Question

Find \( \frac{dy}{dx} \) if \( y = x^x + a^x \).

Hint:

When differentiating a function of the form \(f(x)^{g(x)}\), always use logarithmic differentiation. Do not confuse it with the power rule (\(x^n\)) or the exponential rule (\(a^x\)).

Answer 1

This function is a sum of two parts. We will differentiate each part separately. Let \( u = x^x \) and \( v = a^x \), so \( y = u + v \). Then \( \frac{dy}{dx} = \frac{du}{dx} + \frac{dv}{dx} \).
Step 1: Differentiate \( u = x^x \).
This requires logarithmic differentiation. \[ \ln u = \ln(x^x) = x \ln x \] Differentiating both sides with respect to \( x \): \[ \frac{1}{u} \frac{du}{dx} = (1)(\ln x) + x\left(\frac{1}{x}\right) = \ln x + 1 \] \[ \frac{du}{dx} = u(1 + \ln x) = x^x(1 + \ln x) \] Step 2: Differentiate \( v = a^x \).
This is a standard derivative of an exponential function. \[ \frac{dv}{dx} = a^x \ln a \] Step 3: Combine the results. \[ \frac{dy}{dx} = \frac{du}{dx} + \frac{dv}{dx} = x^x(1 + \ln x) + a^x \ln a \]

- - - - -

▶ _Prompt 1_
What are the numbered steps in the text on differentiating \( y = x^x + a^x \)? List every one in order, with its number and its heading.
▶ _Prompt 2_
Using the text on differentiating \( y = x^x + a^x \), answer each of these, labeling your answers (a), (b) and (c).
(a) Which two rules does the hint say logarithmic differentiation should not be confused with?
(b) What is \( \ln u \) equal to once \( \ln(x^x) \) has been simplified?
(c) What is given as the value of \( \frac{dv}{dx} \) in Step 2?

- - - - -

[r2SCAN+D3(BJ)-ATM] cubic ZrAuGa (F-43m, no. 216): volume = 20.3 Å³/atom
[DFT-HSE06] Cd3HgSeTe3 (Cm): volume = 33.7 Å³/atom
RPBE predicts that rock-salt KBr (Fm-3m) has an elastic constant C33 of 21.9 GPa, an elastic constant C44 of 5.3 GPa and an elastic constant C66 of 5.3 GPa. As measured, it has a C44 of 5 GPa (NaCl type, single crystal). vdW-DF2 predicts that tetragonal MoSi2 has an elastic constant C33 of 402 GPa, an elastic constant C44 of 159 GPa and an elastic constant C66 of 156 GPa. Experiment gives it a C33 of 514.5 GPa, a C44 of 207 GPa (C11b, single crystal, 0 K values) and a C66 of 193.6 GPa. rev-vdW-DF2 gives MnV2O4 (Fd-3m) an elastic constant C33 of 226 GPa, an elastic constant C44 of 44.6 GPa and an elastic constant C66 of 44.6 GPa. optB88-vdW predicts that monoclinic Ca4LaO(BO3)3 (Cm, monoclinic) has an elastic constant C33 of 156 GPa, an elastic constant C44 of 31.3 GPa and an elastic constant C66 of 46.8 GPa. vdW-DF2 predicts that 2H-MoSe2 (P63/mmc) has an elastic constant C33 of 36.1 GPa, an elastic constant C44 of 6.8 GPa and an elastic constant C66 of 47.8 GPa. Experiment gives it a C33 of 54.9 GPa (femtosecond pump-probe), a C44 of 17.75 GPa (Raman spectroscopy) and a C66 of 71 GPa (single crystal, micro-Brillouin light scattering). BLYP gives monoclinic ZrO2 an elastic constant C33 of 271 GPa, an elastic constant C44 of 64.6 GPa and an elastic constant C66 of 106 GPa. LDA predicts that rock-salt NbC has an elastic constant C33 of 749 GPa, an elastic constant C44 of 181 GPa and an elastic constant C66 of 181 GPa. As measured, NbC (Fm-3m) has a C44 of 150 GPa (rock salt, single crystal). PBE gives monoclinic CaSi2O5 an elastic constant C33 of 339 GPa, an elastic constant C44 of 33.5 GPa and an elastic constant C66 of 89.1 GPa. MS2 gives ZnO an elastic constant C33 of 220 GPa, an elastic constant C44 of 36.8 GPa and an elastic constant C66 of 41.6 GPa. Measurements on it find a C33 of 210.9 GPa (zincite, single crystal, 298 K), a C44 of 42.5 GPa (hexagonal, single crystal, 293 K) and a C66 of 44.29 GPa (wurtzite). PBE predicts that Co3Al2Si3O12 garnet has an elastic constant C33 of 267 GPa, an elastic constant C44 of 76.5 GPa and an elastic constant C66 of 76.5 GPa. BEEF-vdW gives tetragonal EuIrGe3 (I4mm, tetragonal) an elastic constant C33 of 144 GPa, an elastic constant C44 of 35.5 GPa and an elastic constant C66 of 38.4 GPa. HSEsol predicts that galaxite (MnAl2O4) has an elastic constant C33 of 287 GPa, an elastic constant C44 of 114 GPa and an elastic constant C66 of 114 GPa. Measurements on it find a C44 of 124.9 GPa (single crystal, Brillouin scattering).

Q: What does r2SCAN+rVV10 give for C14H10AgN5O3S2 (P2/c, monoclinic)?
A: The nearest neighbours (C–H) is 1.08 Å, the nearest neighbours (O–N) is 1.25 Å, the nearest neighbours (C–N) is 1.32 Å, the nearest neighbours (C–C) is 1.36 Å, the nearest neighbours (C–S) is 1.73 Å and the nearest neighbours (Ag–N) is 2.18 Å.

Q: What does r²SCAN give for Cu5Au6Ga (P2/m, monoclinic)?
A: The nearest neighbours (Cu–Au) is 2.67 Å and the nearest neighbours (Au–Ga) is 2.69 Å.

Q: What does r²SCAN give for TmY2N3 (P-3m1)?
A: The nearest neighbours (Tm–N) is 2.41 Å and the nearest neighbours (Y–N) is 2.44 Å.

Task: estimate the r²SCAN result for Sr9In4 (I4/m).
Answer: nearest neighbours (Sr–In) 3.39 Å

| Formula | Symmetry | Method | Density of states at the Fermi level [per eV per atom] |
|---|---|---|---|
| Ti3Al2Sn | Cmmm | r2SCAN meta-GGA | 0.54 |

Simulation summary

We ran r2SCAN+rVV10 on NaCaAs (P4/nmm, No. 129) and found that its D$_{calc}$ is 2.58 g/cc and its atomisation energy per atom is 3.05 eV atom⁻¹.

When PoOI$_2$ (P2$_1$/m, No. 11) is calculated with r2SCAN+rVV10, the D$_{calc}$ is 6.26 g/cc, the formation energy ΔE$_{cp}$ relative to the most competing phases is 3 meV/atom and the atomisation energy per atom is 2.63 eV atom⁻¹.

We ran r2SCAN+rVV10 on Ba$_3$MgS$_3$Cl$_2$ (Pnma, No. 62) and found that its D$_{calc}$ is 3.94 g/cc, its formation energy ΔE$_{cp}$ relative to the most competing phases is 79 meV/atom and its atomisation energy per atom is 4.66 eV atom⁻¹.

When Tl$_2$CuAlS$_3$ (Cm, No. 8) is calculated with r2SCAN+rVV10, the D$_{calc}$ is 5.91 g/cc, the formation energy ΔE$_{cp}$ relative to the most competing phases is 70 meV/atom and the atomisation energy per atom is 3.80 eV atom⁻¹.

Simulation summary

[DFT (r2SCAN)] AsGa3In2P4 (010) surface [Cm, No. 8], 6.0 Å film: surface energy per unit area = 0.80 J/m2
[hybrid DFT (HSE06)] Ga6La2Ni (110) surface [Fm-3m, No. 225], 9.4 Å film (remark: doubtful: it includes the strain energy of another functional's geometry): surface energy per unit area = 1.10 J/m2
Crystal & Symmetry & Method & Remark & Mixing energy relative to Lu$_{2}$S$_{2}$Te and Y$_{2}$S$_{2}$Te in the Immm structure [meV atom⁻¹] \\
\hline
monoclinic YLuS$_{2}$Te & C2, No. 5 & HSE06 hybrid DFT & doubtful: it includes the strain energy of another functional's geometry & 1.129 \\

- - - - -

▶ _Task answer 1_
Step 1: Differentiate \( u = x^x \).
Step 2: Differentiate \( v = a^x \).
Step 3: Combine the results.

▶ _Task answer 2_
(a) The power rule (\(x^n\)) and the exponential rule (\(a^x\)).
(b) \( x \ln x \)
(c) \( a^x \ln a \)